• **Work order**:
According to the court order on counsel fees, on what date was the order granting the defendant's motion for those fees entered?

• **Excerpt**:
Order, Supreme Court, New York County (Paul G. Feinman, J.), entered October 22, 2004, which granted defendant's motion for counsel fees and referred the determination of the amount to a special referee, unanimously affirmed, with costs. Appeal from order, same court and Justice, entered January 27, 2005, denying plaintiff's motion to renew, unanimously dismissed, without costs.
Defendant landlord 405 Lexington prevailed at trial that determined plaintiff tenant failed to comply with two almost identical commercial leases. In ascertaining which of the litigants was the prevailing party, for purposes of award of counsel fees, the court must consider “the true scope of the dispute litigated, followed by a comparison of what was achieved within that scope” (Excelsior 57th Corp. v. Winters, 227 A.D.2d 146, 147, 641 N.Y.S.2d 675 [1996] ). In the present situation, plaintiff was found by the trial court to have been in default of various clauses of both leases, and the landlord was authorized to terminate those leases and evict plaintiff in the event those defaults were not timely cured. That the landlord's success at trial was only partial does not negate the fact that it prevailed in having plaintiff declared in default of its leases, thus entitling the former to counsel fees (see Board of Mgrs. of 55 Walker St. Condominium v. Walker St., 6 A.D.3d 279, 774 N.Y.S.2d 701 [2004] ).

• **Provided material**:
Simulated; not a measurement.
{"formula": "Sc4SnTe4", "space_group": "C2/m", "property": "Bader charges", "method": {"name": "r²SCAN+rVV10, with Bader's analysis of the density", "program": "our DFT code", "known_error": "In our tests on over 100 crystals, our DFT code's and VASP's mean charges of an element differed by 0.01 e in the median, and by about 0.3 e at most, in perchlorates, where our DFT code's match a calculation with all the electrons."}, "notes": ["Sites are numbered by element in the order of the structure's list, and are given only where an element's atoms differ by 0.05 e or more.", "A Bader charge is not an oxidation state: in a salt it's usually smaller, and in an alloy it also counts how the atoms share the space.", "Our own script averages the atoms' charges, and gives any maximum of the density on a bond between two like atoms of a non-metal or metalloid to those atoms.", "Electrons between the atoms, as in an electride, count as an atom's unless the density has a maximum there.", "The values leave out spin–orbit coupling."], "structure": {"cell": {"a": 13.819, "b": 4.119, "c": 10.163, "beta": 120.09}, "sites": [["Sc", "4i", 0.1973, 0, 0.3013], ["Sc", "4i", 0.4034, 0, 0.0989], ["Sn", "2a", 0, 0, 0], ["Te", "4i", 0.1978, 0, 0.7984], ["Te", "4i", 0.3989, 0, 0.5986]], "relaxed_in": "r²SCAN+rVV10", "starting_structure": "a calculated one from the Alexandria database"}, "values": {"mean_charges_e": {"Sc": 1.62, "Sn": -1.7, "Te": -1.19}, "charges_of_unlike_sites_e": {"Te1": -1.24, "Te2": -1.14}, "mean_basin_volumes_Å3": {"Sc": 12.1, "Sn": 38.0, "Te": 40.9}}, "ground_state": {"method": "r²SCAN+rVV10", "program": "our DFT code", "energy_above_hull_meV_per_atom": 24, "magnetic_order": "none"}, "run_times": {"this_property": ["Our DFT code, r²SCAN+rVV10 single point with Bader charges (9 atoms, 400 k-points): 22 s on 16 vCPUs (AMD EPYC)."]}}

• **Output of the task**:
October 22, 2004